Reiterating the lifecycle of a candidate:
digraph {
subgraph cluster_vg {
label=<
Parachain Validators
(subset of all)
>
labeljust=l
style=filled
color=lightgrey
node [style=filled color=white]
v1 [label="Validator 1"]
v2 [label="Validator 2"]
v3 [label="Validator 3"]
b [label="(3) Backable", shape=box]
v1 -> v2 [label="(2) Seconded"]
v1 -> v3 [label="(2) Seconded"]
v2 -> b [style=dashed arrowhead=none]
v3 -> b [style=dashed arrowhead=none]
v1 -> b [style=dashed arrowhead=none]
}
v4 [label=<
<b>Validator 4</b> (relay chain)
<font point-size="10">
(selected by BABE)
</font>
>]
col [label="Collator"]
pa [label="(5) Relay Block (Pending Availability)", shape=box]
pb [label="Parablock", shape=box]
rc [label="Relay Chain Validators"]
subgraph cluster_approval {
label=<
Secondary Checkers
(subset of all)
>
labeljust=l
style=filled
color=lightgrey
node [style=filled color=white]
a5 [label="Validator 5"]
a6 [label="Validator 6"]
a7 [label="Validator 7"]
}
b -> v4 [label="(4) Backed"]
col -> v1 [label="(1) Candidate"]
v4 -> pa
pa -> pb [label="(6) a few blocks later..." arrowhead=none]
pb -> a5
pb -> a6
pb -> a7
a5 -> rc [label="(7) Approved"]
a6 -> rc [label="(7) Approved"]
a7 -> rc [label="(7) Approved"]
}
The diagram above shows the happy path of a block from (1) Candidate to the (7) Approved state.
It is also important to take note of the fact that the relay-chain is extended by BABE, which is a forkful algorithm.
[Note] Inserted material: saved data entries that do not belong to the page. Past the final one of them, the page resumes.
First-principles data

crystal & symmetry & case & functional & remark & result & experiment \\
\hline
SrAl2Se4 & I422 & - & r2SCAN & - & mean atomic volume 27 Å³/atom & - \\
NaTl-type LiAl & - & - & r2SCAN & - & photon-energy span of the hyperbolic band 0.00 eV; C* (CIE L*C*h) 5; L* 84; a* value 2; CIE b* -4; lowest of the three principal plasma energies 2.61 eV & - \\
KCuZnTe2 & Cm, #8 & - & r²SCAN+rVV10 & - & net magnetization 0.0 μB per atom & - \\
KAg2SbS4 & I-42m, #121 & - & r²SCAN+rVV10 & - & maximum eigenvalue of the hole effective-mass tensor 0.99 m0; energy separation between the highest and second-highest valence bands at the VBM k-point 1.32 eV; smallest splitting between the lowest and next conduction bands near the conduction band minimum 2.02 eV; minimum splitting between the top two valence bands near the VBM 1.16 eV; abs(E_c↑ − E_c↓) 0.00 eV; absolute VBM offset between spin channels 0.00 eV & - \\
spinel CuRh2S4 & Fd-3m & - & phonons alone in r²SCAN, at 300 K & - & electron MFP at 300 K from r²SCAN 1.4 nm & - \\
Li15Mg6Cu15Sb4 & P-3m1, #164 & - & r2SCAN & - & ΔE_f -0.3 eV per atom & - \\
Zn(IO3)2 & P3 & - & r²SCAN+rVV10 & - & mean atomic volume 14 Å³/atom & - \\
Ca2CuH6 & I4/mmm, #139 & - & PBEsol & - & ω_ln 67.0 meV; defect-free London length λ_L 57 nm; clean-limit coherence length 153 nm; Fermi-surface variation of the superconducting energy gap Δ 65 %; electron–phonon coupling constant times mean square phonon energy 3785 meV² & - \\
CaPbHgO4 & P2/m, #10 & - & r2SCAN & - & mean atomic volume 14 Å³/atom & - \\
Li4TiS3Br2 & Imm2 & - & r²SCAN+rVV10 & - & ρ_calc 3.11 g/cm^3; formation energy ΔE_cp relative to the most competing phases 34 meV/atom; cohesive energy per atom 3.96 eV per atom & - \\
Li2CdPd2O4 & C2/m, #12 & - & r2SCAN & - & net magnetization 0.0 μB per atom & - \\
BaTeO3 & Pnma, #62 & - & r2SCAN & - & net magnetization 0.0 μB per atom & - \\
LaSBr & Pnma & - & r2SCAN & without LO-TO splitting & ω_max(Γ) 273 1/cm & - \\
HgWO4 & C2/c, #15 & - & r2SCAN & - & ρ_calc 9.08 g/cm^3; formation energy ΔE_cp relative to the most competing phases -29 meV/atom; cohesive energy per atom 5.00 eV per atom & density = 9.212 g/cm³ (monoclinic) \\
Na2CdPb & F-43m, #216 & - & PBE & - & ΔE_f -0.2 eV per atom & - \\
LaBiO2Cl2 & Pmma, #51 & - & r2SCAN & - & net magnetization 0.0 μB per atom & - \\
smirnite (Bi2O2(TeO3)) & - & - & r²SCAN+rVV10 & - & lowest optical phonon frequency at Γ 31 1/cm; ω_max(Γ) with LO–TO splitting 767 1/cm; minimum principal static dielectric constant ε_s,min 17.00 & - \\
Tl2ZrF6 & P-3m1, #164 & gap: HSE06, wavelength: 180, thickness: 500 & an independent-particle absorption spectrum (r²SCAN+rVV10, shifted to HSE06's gap) & - & V_d 38.9 & - \\
SrNi2 & P6/mmm, #191 & - & r2SCAN & - & ρ_calc 5.73 g/cm^3; formation energy ΔE_cp relative to the most competing phases 111 meV/atom; cohesive energy per atom 3.63 eV per atom; density of states at the Fermi level 0.71 per eV per atom & - \\
Li2LuYO4 & P4/mmm, #123 & - & r2SCAN & - & ΔE_f -2.9 eV per atom & - \\
CuNbTe2 & P21/m & - & r²SCAN+rVV10 & - & mean atomic volume 22 Å³/atom & - \\
K3ZnGa8 & I-4m2, #119 & - & PBEsol & - & ρ_calc 4.41 g/cm^3; density of states at the Fermi level 0.22 per eV per atom & - \\
Ag3AsI6 & R3 & - & at 0 K, r²SCAN+rVV10 & - & maximum clamped Pockels coefficient r^S 17.18 pm/V; highest clamped EO figure of merit n³r 269.5 pm/V; maximum clamped electro-optic figure of merit n³r/ε (ε along the field) 25.06 pm/V & - \\
KLiO & P4/nmm, #129 & - & HSE06 & - & calculated minimum direct band gap 5.10 eV & - \\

That means that different block authors can be chosen at the same time, and may not be building on the same block parent. Furthermore, the set of validators is not fixed, nor is the set of parachains. And even with the same set of validators and parachains, the validators' assignments to parachains is flexible. This means that the architecture proposed in the next chapters must deal with the variability and multiplicity of the network state.
digraph {
rca [label="Relay Block A" shape=box]
rcb [label="Relay Block B" shape=box]
rcc [label="Relay Block C" shape=box]
vg1 [label=<
<b>Validator Group 1</b>
<font point-size="10">
(Validator 4)
(Validator 1) (Validator 2)
(Validator 5)
</font>
>]
vg2 [label=<
<b>Validator Group 2</b>
<font point-size="10">
(Validator 7)
(Validator 3) (Validator 6)
</font>
>]
rcb -> rca
rcc -> rcb
vg1 -> rcc [label="Building on C" style=dashed arrowhead=none]
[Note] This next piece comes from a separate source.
{"compound": "reaction Mo((CH3)3CN)(N(CH3)2)* → Mo((CH3)3CN)* + N(CH3)2* on Mo(321)", "method": "harmonic transition-state theory on RPBE//rev-vdW-DF2", "remark": "a ligand is bound by another atom than usual", "log₁₀ of the forward rate constant kf (s⁻¹) at 200 °C": 3.9, "log₁₀ of the forward rate constant kf (s⁻¹) at 300 °C": 5.6, "log₁₀ of the forward rate constant kf (s⁻¹) at 400 °C": 6.8}
{"compound": "CCHC(C)CH(C)O* → CCHC(C)CHC* + O* on Ru(10-11)", "method": "harmonic transition-state theory on rev-vdW-DF2", "remark": "this method missed its lab check on barriers", "log₁₀ of the forward rate constant kf (s⁻¹) at 200 °C": 10.8, "log₁₀ of the forward rate constant kf (s⁻¹) at 300 °C": 11.2, "log₁₀ of the forward rate constant kf (s⁻¹) at 400 °C": 11.5, "300 °C reverse rate constant per site at unit coverages, log10(k/s⁻¹)": -3.8}
{"compound": "CH2C* → CHC* + H* on Rh(211)", "method": "harmonic transition-state theory on rev-vdW-DF2", "remark": "this method missed its lab check on barriers", "log₁₀ of the forward rate constant kf (s⁻¹) at 200 °C": 10.9, "log₁₀ of the forward rate constant kf (s⁻¹) at 300 °C": 11.2, "log₁₀ of the forward rate constant kf (s⁻¹) at 400 °C": 11.5, "300 °C reverse rate constant per site at unit coverages, log10(k/s⁻¹)": 6.0}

vg2 -> rcb [label="Building on B" style=dashed arrowhead=none]
}
In this example, group 1 has received block C while the others have not due to network asynchrony. Now, a validator from group 2 may be able to build another block on top of B, called C'. Assume that afterwards, some validators become aware of both C and C', while others remain only aware of one.
digraph {
rca [label="Relay Block A" shape=box]
rcb [label="Relay Block B" shape=box]
rcc [label="Relay Block C" shape=box]
rcc_prime [label="Relay Block C'" shape=box]
vg1 [label=<
<b>Validator Group 1</b>
<font point-size="10">
(Validator 4) (Validator 1)
</font>
>]
vg2 [label=<
<b>Validator Group 2</b>
<font point-size="10">
(Validator 7) (Validator 6)
</font>
>]
vg3 [label=<
<b>Validator Group 3</b>
<font point-size="10">
(Validator 2) (Validator 3)
(Validator 5)
</font>
>]
rcb -> rca
rcc -> rcb
rcc_prime -> rcb
vg1 -> rcc [style=dashed arrowhead=none]
vg2 -> rcc_prime [style=dashed arrowhead=none]
vg3 -> rcc_prime [style=dashed arrowhead=none]
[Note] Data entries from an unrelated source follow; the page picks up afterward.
Calculated properties

La3C (R-3m) / HSE06 / theoretical band gap: 0.00 eV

- CuAu3Ag8 (C2/m): r²SCAN+D3(BJ)+SOC calculated band gap 0.0 eV
- Mg<sub>2</sub>GeO<sub>4</sub> (Fd-3m), under uniaxial strain of +3.6% in the [001] direction: PBEsol volume 10 Å³ per atom; vs experiment: unstrained Mg2GeO4 (Fd-3m): volume 10.01 Å³/atom (diffraction)
- Cu2HgGeSe2Te2 (Fmm2), +1.6% biaxial strain in the (010) plane: PBEsol (remark: without LO-TO splitting) highest zone-center phonon 230 cm⁻¹
- MnFe<sub>2</sub>ZnN (P4/mmm), ε<sub>biax</sub> = -1% in the (110) plane: PBEsol magnetic moment 0.7 μB per atom
- Pt<sub>3</sub>Zn<sub>2</sub>Al (Cmmm): PBEsol density of states within about 0.2 eV of the Fermi level 0.272 states/eV per atom
- SnFe<sub>3</sub>Ge<sub>2</sub> (P6/mmm): PBEsol elastic constant C13 88.40 GPa, elastic constant C33 262.2 GPa, elastic constant C44 78.64 GPa, largest spin moment on one atom 1.208 μB, Poisson's ratio (Hill average) 0.310, longitudinal speed of sound in a polycrystal 5.604 km/s
- Al<sub>3</sub>NAs<sub>2</sub> (I-4m2), ε<sub>biax</sub> = +4.5% in the (001) plane: PET-MAD-S 1.6+D3(BJ) (machine-learned potential) mean lattice thermal conductivity at 300 K 13.96 W/(m K), lattice thermal conductivity across the c axis at 300 K 15.92 W/(m K), mean lattice thermal conductivity at 300 K with a single isotope of each element 13.96 W/(m K)
- ScGa<sub>2</sub>AlN<sub>4</sub> (P-42m), ε<sub>biax</sub> = -1.6% in the (100) plane: r2SCAN energy relative to the unstrained cell 4.240 meV/atom, mean in-plane stress, positive in tension -3.670 GPa
- CoNiIn2 (P4/mmm): r2SCAN volume 15 Å³ per atom
- NbNi<sub>2</sub> (P6/mmm), lattice parameters set to MoNi<sub>2</sub> values: LDA magnetic moment 0.0 μB per atom
- AuCNS (R3m): LDA electron effective mass 0.48 electron masses
- Pd2AlGa (P4/mmm): HSE12 lowest optical phonon at the zone centre (negative if imaginary) 83.12 cm⁻¹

vg3 -> rcc [style=dashed arrowhead=none]
}
Those validators that are aware of many competing heads must be aware of the work happening on each one. They may contribute to some or a full extent on both. It is possible that due to network asynchrony two forks may grow in parallel for some time, although in the absence of an adversarial network this is unlikely in the case where there are validators who are aware of both chain heads.